The former Homestake Gold Mine in Lead, S.D., has a hallowed place in the history of physics as a spot where nothing happens.
It was here, in the 1970s, that Raymond Davis Jr. tried to catch neutrinos, spooky subatomic particles emitted by the sun, in a vat of cleaning fluid a mile underground and for a long time came up empty. For revolutionizing the study of those particles, he shared the Nobel Prize in physics in 2002.
On Wednesday, an international team of physicists based in the same cavern of the mine announced a new milestone of futility, this time in the search for dark matter, the mysterious, invisible ingredient that astronomers say makes up a quarter of the cosmos.
In 110 days of running, they said, the biggest, most sensitive dark matter detector yet, a vat of 368 kilograms of liquid xenon, they have not seen a trace of the clouds of dark matter particles that theorists say should be wafting through space, the galaxy, the Earth and, of course, us.
At least not yet. The experiment has just begun.
As has been typical of the dark matter industry, the scientists took pride and hope in how clearly they did not see anything. This means, they said, that their detector is working so well that they will easily see a dark matter particle when and if it decides to drop in.
“In 25 years of searching, this is the cleanest signal I’ve ever seen,” said Richard Gaitskell, a professor of physics at Brown University and the spokesman for an international collaboration that operates the experiment known as LUX, for Large Underground Xenon.
The announcement capped a morning of ceremony, which included the governor of South Dakota, to celebrate the first results from the experiment - the first occupant of the Sanford Underground Research Facility, a lab being developed in the old mine with a mixture of state and private money.

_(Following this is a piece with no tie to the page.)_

DFT results

According to DFT (r2SCAN), a substitutional calcium dopant (CaTe) in tellurium (space group P3_121) (3.7% Ca doping) (remark: doubtful: the k-mesh, or the interpolation on it, may be too coarse) has a cell length a of 4.608 angstrom, a c-axis lattice parameter of 5.248 angstrom, a mean distance between the dopant and its 2 nearest neighbours of 3.173 angstrom and a per-atom volume change ΔV/V0 of -10.72 %.
At the hybrid DFT (HSE06) level, a substitutional phosphorus impurity at the oxygen site (PO) (3-fold site) in fergusonite yttrium orthoniobate (space group C2/c) (site fraction 1/16) shows a cell length a of 7.193 angstrom, a unit cell dimension b of 11.27 angstrom, a c-axis lattice parameter of 5.176 angstrom, an average distance from the dopant site to its nearest neighbor of 2.407 angstrom and a per-atom volume change ΔV/V0 of 5.081 %.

LUX is the latest in a long series of ever larger experiments that have teased and taunted the world’s physicists over the last few years. They are all in abandoned mines or other underground places to shield them from cosmic rays, which could cause false alarms. Gaitskell said in an interview that the biggest source of noise in the LUX device was trace radioactive elements in the metal of its own circuits.